Nikon Coolpix 5900 review

£177
Price when reviewed

Nikon’s Coolpix 5900 is larger than it looks, almost matching the dimensions of the Sony. However, thanks to a thinner main body, it tips the scales at only 180g. It takes a slightly tardy 3.1 seconds to turn on, but when it’s ready to shoot you’ll appreciate the crisp 2in LCD, which has the fastest refresh rate we’ve ever seen on a digital camera.

Nikon Coolpix 5900 review

The 5900 is also supremely easy to operate, thanks to a handy low-light warning and a blur warning if the resulting photo isn’t in sharp focus. In fact, everything is designed to ensure you end up with great shots: there are ten scene presets, four assist modes on the main dial and Nikon’s excellent Best-shot Selector. The latter is a continuous shooting mode, which automatically saves only the sharpest image.

When you want to keep all the frames, the burst mode captures 17 frames at 2fps. There’s panorama assist and auto bracketing for both exposure compensation and white balance. Nikon also provides a flash white balance – a handy feature, which ensures natural colours when using the flash. Red-eye can be fixed in-camera and there’s a live histogram so you can tell when you have the correct exposure.

Although there’s no control over shutter speed or aperture, you can manually select the focus point and choose three metering modes. And, as expected, you can manually set the white balance, EV compensation and ISO sensitivity.

There’s 13.5MB of internal memory, but a side-mounted SD card slot means you can swap cards without removing the camera from a tripod. The lithium ion battery lasts for several days’ use.

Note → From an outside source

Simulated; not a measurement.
{"formula": "BaS2", "space_group": "C2/c", "property": "relaxed structure and formation energy", "method": {"name": "r²SCAN+rVV10", "program": "dft", "known_error": "On compounds with a large volume per atom in our tests, it missed measured formation enthalpies by 0.06 eV per atom and volumes by 1.7% on average. Its competing phases and elements may have used any of our builds. Put on one zero, their energies agreed within 0.13 meV per atom in nine of ten, but about one magnetic run in fifty ended in another state."}, "notes": ["A learned potential took the relaxation's first steps, and DFT finished it. No distortion of lower symmetry was looked for, except any that an order of spins or orbitals brings, so the crystal may be unstable against one.", "The hull is built from a list of measured and predicted phases of these elements, in the same method. Most of those were relaxed by a learned potential and then loosely by DFT, which in a few left the potential's cell as it was.", "The formation energy is relative to bcc Ba and orthorhombic S₈.", "The gap in r²SCAN+rVV10 is typically 20 to 30% too narrow, by our tests."], "structure": {"cell": {"a": 9.302, "b": 4.739, "c": 9.03, "beta": 118.32}, "sites": [["Ba", "4e", 0, 0.1437, 0.25], ["S", "8f", 0.1612, 0.353, 0.0221]], "relaxed_in": "r²SCAN+rVV10", "before_relaxation": {"source": "a measured one from the Crystallography Open Database", "space_group": "C2/c", "cell": {"a": 9.299, "b": 4.736, "c": 8.993, "beta": 118.37}, "sites": [["Ba", "4e", 0, 0.1446, 0.25], ["S", "8f", 0.1603, 0.3545, 0.0206]]}}, "values": {"formation_energy_eV_per_atom": -1.691, "energy_above_hull_meV_per_atom": 6, "cohesive_energy_eV_per_atom": 4.48, "band_gap_eV": 1.92, "gap_is_direct": false, "least_direct_gap_eV": 1.95, "density_g_per_cm3": 3.82, "volume_Å3_per_atom": 29.2, "magnetic_order": "none", "dimensions_of_bonding": 3, "is_polar": false, "nearest_neighbours_Å": {"S–S": 2.11, "Ba–S": 3.15}, "neighbours": {"Ba": "8 S at 3.15 to 3.24 Å", "S": "1 S at 2.11 Å and 4 Ba at 3.15 to 3.24 Å"}, "lowest_mixture_of_other_formulas": [{"formula": "BaS3", "space_group": "P-42_1m", "share_of_atoms": 0.667, "formation_energy_eV_per_atom": -1.321, "structure_is_from": "the Materials Project"}, {"formula": "BaS", "space_group": "Fm-3m", "share_of_atoms": 0.333, "formation_energy_eV_per_atom": -2.448, "structure_is_from": "the Materials Project"}], "energy_above_that_mixture_meV_per_atom": 6}, "measured": ["Measured at an unlisted temperature: a = 9.299 Å, b = 4.736 Å, c = 8.993 Å and β = 118.37° (Kawada et al., Acta Crystallographica B 31, 2905, 1975; COD 2106695). The relaxed volume is 0.6% larger. In the measured cell, the relaxed fractional coordinates put every atom within 0.02 Å of its measured place.", "The measured optical gap is 2.7 ± 0.1 eV, taken as an indirect gap, at room temperature, from a Tauc plot of transmittance, on a polycrystalline film, taken here to be of the form with space group C2/c (Jamshaid et al., Materials Advances, 2026).", "Measured on BaS2 (C2/c): band gap 2.72 eV (nanostructure, diffuse reflectance).", "Measured: density 3.84 g/cm³ (YbS2 type, single crystal, X-ray density, X-ray diffraction).", "Measured: volume 29.04 Å³/atom (diffraction)."], "notes_on_the_results": {"notes": ["Through its 8 S, Ba shares edges with 10 Ba, and corners with 4 Ba.", "Learned potentials relaxed some other structures of this formula and put them higher, and DFT didn't calculate them, so one may still be lower. The nearest are in space groups I4/mcm, Cmc2_1 and R-3m, and are estimated to lie about 15, 80 and 180 meV per atom higher.", "The relaxed crystal is itself among the listed phases, one from the Materials Project, and the Materials Project or the COD lists a sample in its space group.", "No moments survive from a start with parallel spins.", "The band gap is indirect, from the zone-boundary point k = (0.5, 0.5, −0.5) to the zone-boundary point k = (1, 0, 0). The least direct gap lies at the zone-boundary point k = (0.5, 0.5, −0.5). Here k is in the reciprocal axes of the conventional cell."]}, "run_times": {"relaxation_and_ground_state": ["r²SCAN+rVV10 single point, 2 runs (6 atoms): 9 s (64 k-points, spin-polarised) and 10 s (240 k-points) on 4 vCPUs (AMD EPYC).", "r²SCAN+rVV10 relaxation (6 atoms, 64 k-points, 5 steps): 10 s on 4 vCPUs (AMD EPYC).", "r²SCAN+rVV10 single point with band energies, 2 runs (6 atoms, 64 k-points): 7 s (bands at 20 k-points) and 10 s (bands at 103 k-points) on 4 vCPUs (AMD EPYC).", "Together these used 3.1 vCPU-minutes."]}}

The 5900 boasts a 5.1-megapixel CCD and 3x optical zoom; together they deliver great images with good resolution, good focus and low noise. Outdoors, we saw the trademark Nikon muted colours, although it’s easy to boost saturation either in-camera or using an image-editing application. Sharpening settings are also relaxed by default, but again this is correctable.

Skin tones were respectable in all the test shots, including indoors, and the Nikon was one of the best indoor performers. It was quick to focus (thanks to a focus-assist lamp), but the auto white balance could have been better. The macro mode was disappointing, with an area of 42 x 32mm, corner blur and barrel distortion. VGA movies were decent quality, although at 13fps paled against the Canon’s 30fps.

Ultimately, the 5900 is a great choice, but the Sony steals the Recommended award by offering slightly better image quality, USB 2 and more manual control for the same money.